Otto Keller (O.E. Hasse) becomes increasingly nervous that the priest will break his silence.

One of Hitchcock’s less appreciated films, I Confess begins with a murder in Quebec City followed by a gloriously expressionistic sequence as a figure flees from the crime scene through a maze of dark alleys shot at Dutch angles. The figure is German immigrant and church caretaker Otto Keller (O.E. Hasse), who moments later encounters his employer, Father Mike Logan (Montgomery Clift), and urgently requests the sacrament of confession, during which he informs the priest that he has just murdered a shady attorney named Villette (Ovila Légaré0). Bound by the secrecy of the confessional from reporting the crime, Logan is soon pulled into the police investigation, first as a witness but later as a suspect based on circumstantial evidence. Meanwhile, Otto is all too willing to let Logan burn even as his wife Alma (Dolly Haas) feels increasingly guilty.

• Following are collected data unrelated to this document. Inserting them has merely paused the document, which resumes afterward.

Computed values

formula & space group & method & cell volume per atom [Å3/atom] \\
\hline
HfCuPb & Pnma & GGA-PBEsol & 19 \\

First-principles data

gaseous SiBrI, name: bromoiodosilylene
functional: binary-encounter-Bethe (BEB) theory on Hartree-Fock orbitals with an ωB97M-V threshold
remark: not checked against measurements
total ionization cross section at an incident electron energy of 70 eV: 12.4 Å²
total ionization cross section at an incident electron energy of 100 eV: 11.3 Å²
total ionization cross section at an incident electron energy of 200 eV: 8.22 Å²
total ionization cross section at an incident electron energy of 500 eV: 4.49 Å²
total ionization cross section at an incident electron energy of 1000 eV: 2.64 Å²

DFT results

At the r²SCAN on r²SCAN+rVV10 geometries level, a surface O atom (bonded to Si, and to Si of the adsorbate; 0.4 Å below the adsorbate-free surface's top heavy atom) beside the adsorbed product of the step O-H* + SiHCl3 → O-SiHCl2* + HCl on SiO2 (amorphous, 4.1 surface OH per nm²) (coverage = 0.69/nm2) (remark: one small patch, and a learned potential made the glass; the surface is metastable, as it has a lower form; the product may have lower forms) shows a Bader charge of O (ground state) of -1.62 e and a Bader charge of O (with the core hole, counting its charge) of -0.90 e.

DFT results

According to DFT (r2SCAN), LaPd4Zn [Cmmm] (-1.5% biaxial strain in the (100) plane) has an average volume per atom of 17.8 Å3/atom. According to DFT (PBEsol), Ca2ScWO6 [C2/m] has a computed electronic band gap of 0.00 eV.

[DFT-PBE] CdTe, +0.5% biaxial strain in the (110) plane: energy relative to the unstrained cell = 0.354 meV/atom, mean in-plane stress, positive in tension = 0.312 GPa
[SevenNet-l3i5+D3(BJ) (machine-learned potential)] TiSiO4 in P2: bulk modulus = 16 GPa
[DFT-PBE] MoCo in Pm-3m: volume = 13.5 Å³ per atom
[MACE-MPA-0 (machine-learned potential)] ZrGe₂Si₃N₈ in Pm (remark: without LO-TO splitting): top optical phonon = 896 cm⁻¹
Calculated properties

Task: estimate the r²SCAN result for monoclinic Ga5Sb3N5As3 (space group Pm).
Answer: average volume per atom 17.6 Å3/atom

Task: estimate the HSE result for tetragonal YAg2Al2 (space group I4/mmm).
Answer: average volume per atom 20.2 Å3/atom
Simulation summary

compound, symmetry, system, functional, result
Ba2AlTaO6, P4/mmm, -, SevenNet-0 (machine-learned potential), volume 13.2 Å³/atom
rhombohedral Sn3TeSe5, "R3, #146", "(0001) in-plane biaxial strain of +1.5%, no out-of-plane cell relaxation", rVV10, lowest optical phonon at the zone centre (negative if imaginary) 48.83 cm⁻¹
monoclinic CdSnSiO5, "C2/c, #15", -0.8% [001] uniaxial strain, r2SCAN+SOC, volume 12.1 Å³/atom
KScIn2I5Cl, P1, -, DFT-r2SCAN, formation energy -1.34 eV/atom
Calculated properties

Formula, Space group, System, Functional, Calculated band gap [eV], experiment
hexagonal ordered W0.5Mo0.5Se2, "P-6m2, hexagonal", biaxially strained by +1% in the (0001) plane, r2SCAN+D3(BJ), 0.89, "W0.5Mo0.5Se2 (monolayer, P63/mmc): optical gap = 1.57 eV (monolayer, 300 K, photoluminescence)"
rhombohedral ordered In0.5Sc0.5N, "R3m, rhombohedral", constrained to the InGaN2 lattice, DFT-PBE, 1.64, -
tetragonal Al3As2Sb, "I-4m2, tetragonal", -, HSEsol, 1.81, -
tetragonal ordered HgCl0.5I0.5, "I4mm, tetragonal", uniaxial strain ε = +3% along [110], HSE06@PBE, 2.63, -
CsCu2I3, Cmcm, -, HSEsol, 3.33, -
orthorhombic ordered AlP0.25As0.75, "Pmm2, orthorhombic", biaxially strained by +0.75% in the (001) plane, DFT-PBEsol, 1.24, -
monoclinic GeSi2O6, "C2, monoclinic", constrained to the SnSi2O6 lattice, HSE06@PBE, 6.21, -
NaTa2S4, -, sheet, PBE+SOC, 0.00, -
hexagonal AlMoCo6, "P-6m2, hexagonal", -, DFT-PBEsol, 0.00, -
orthorhombic Sc2AlN3, "Immm, orthorhombic", -, SCAN, 0.91, -
tetragonal ordered Hf0.75Zr0.25Se2, "P-42m, tetragonal", -, DFT-PBE, 0.41, -
orthorhombic ordered PbS0.125Se0.875, "Amm2, orthorhombic", -, RPBE, 0.25, -
trigonal lanthanum aluminum oxide, "P3m1, trigonal", -, GW (G0W0 from PBE), 3.15, LaAlO3 (amorphous): band gap = 5.6 eV
gray antimony (Sb), -, uniaxial strain ε = +1% along [11-20], DFT (LDA), 0.00, unstrained Sb (amorphous): band gap = 0.1 eV
monoclinic Cs2CdZnO3, "Pc, monoclinic", biaxially strained by +3% in the (100) plane, DFT-PBEsol, 0.74, -
monoclinic Y2SiGeO7, "Cm, monoclinic", "-3% strain along [010], no Poisson relaxation", DFT-r2SCAN, 5.18, -
monoclinic Se3Cl2, "P21/c, monoclinic", -, SCAN, 1.84, -
orthorhombic ZrNb2Si2Ge, "Cmmm, orthorhombic", at p = 15 GPa, DFT-PBE, 0.00, -
hexagonal ruthenium monosilicide, "P63/mmc, hexagonal", wurtzite starting geometry, DFT (LDA), 0.00, RuSi (P213): band gap = 0.26 eV (electrical transport)
rhombohedral ordered LiTa0.5Nb0.5O3, "R-3, rhombohedral", at p = 3 GPa, HSE06@PBE, 4.79, -
monoclinic Sb6C5O5, "Cm, monoclinic", -, HSEsol, 0.57, -
orthorhombic MgPb2S2Se, "Imm2, orthorhombic", biaxially strained by -1.5% in the (001) plane, DFT-PBEsol, 0.40, -
příbramite (copper antimony diselenide), -, biaxially strained by -3% in the (010) plane, HSE06+D3(BJ), 1.08, "CuSbSe2 (orthorhombic, Pnma): optical gap = 1.05 eV (single crystal, solvothermally grown)"
tetragonal Al3PAs2, "I-4m2, tetragonal", uniaxial strain ε = +3.6% along [001], HSE06@PBE, 2.00, -
Ge3Si3N8, R3, "+2.4% biaxial strain in the (10-10) plane, other dimensions held", DFT-PBE, 2.19, -
rhombohedral BiSbSe2Te, "R3m, rhombohedral", biaxially strained by +1.5% in the (0001) plane, r2SCAN+D3(BJ), 0.71, "unstrained BiSbSe2Te (alloy, R-3m): band gap = 0.26 eV (5 K, onset of infrared transmittance)"
tetragonal SrNiSnH, "P4/nmm, tetragonal", biaxially strained by +1.2% in the (100) plane, vdW-DF2, 0.00, -
trigonal ordered In0.25Ga0.75Se0.5S0.5, "P3m1, trigonal", -, r2SCAN+D4, 1.38, -
monoclinic ordered Ba0.5Ca0.5Sb2, "Pm, monoclinic", biaxially strained by -1% in the (100) plane, DFT-PBEsol, 0.00, -
spinel zinc gallium oxide, "Fd-3m, cubic", uniaxial strain ε = +1.2% along [111], DFT (LDA), 2.50, -
cubic Nb6AlAs, "Pm-3, cubic", -, optB88-vdW, 0.00, -
SnMgO2, P4mm, at 4 GPa, PBE0@PBE, 2.22, -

Complicating matters further is the fact that Logan’s best hope for an alibi is Ruth Grandfort (Anne Baxter), the wife of a Quebec legislator who has been in love with Logan since childhood and even cheated on her husband with him days before Logan entered the seminary, as narrated through flashbacks. Some may find the film lacking in typical Hitchcockian suspense but the story is powerfully told, the cast is excellent, and the camera occasionally produces a stunner of a shot, for example when Ruth can be seen dialing the phone while her face and upper body are concealed behind the back of a chair.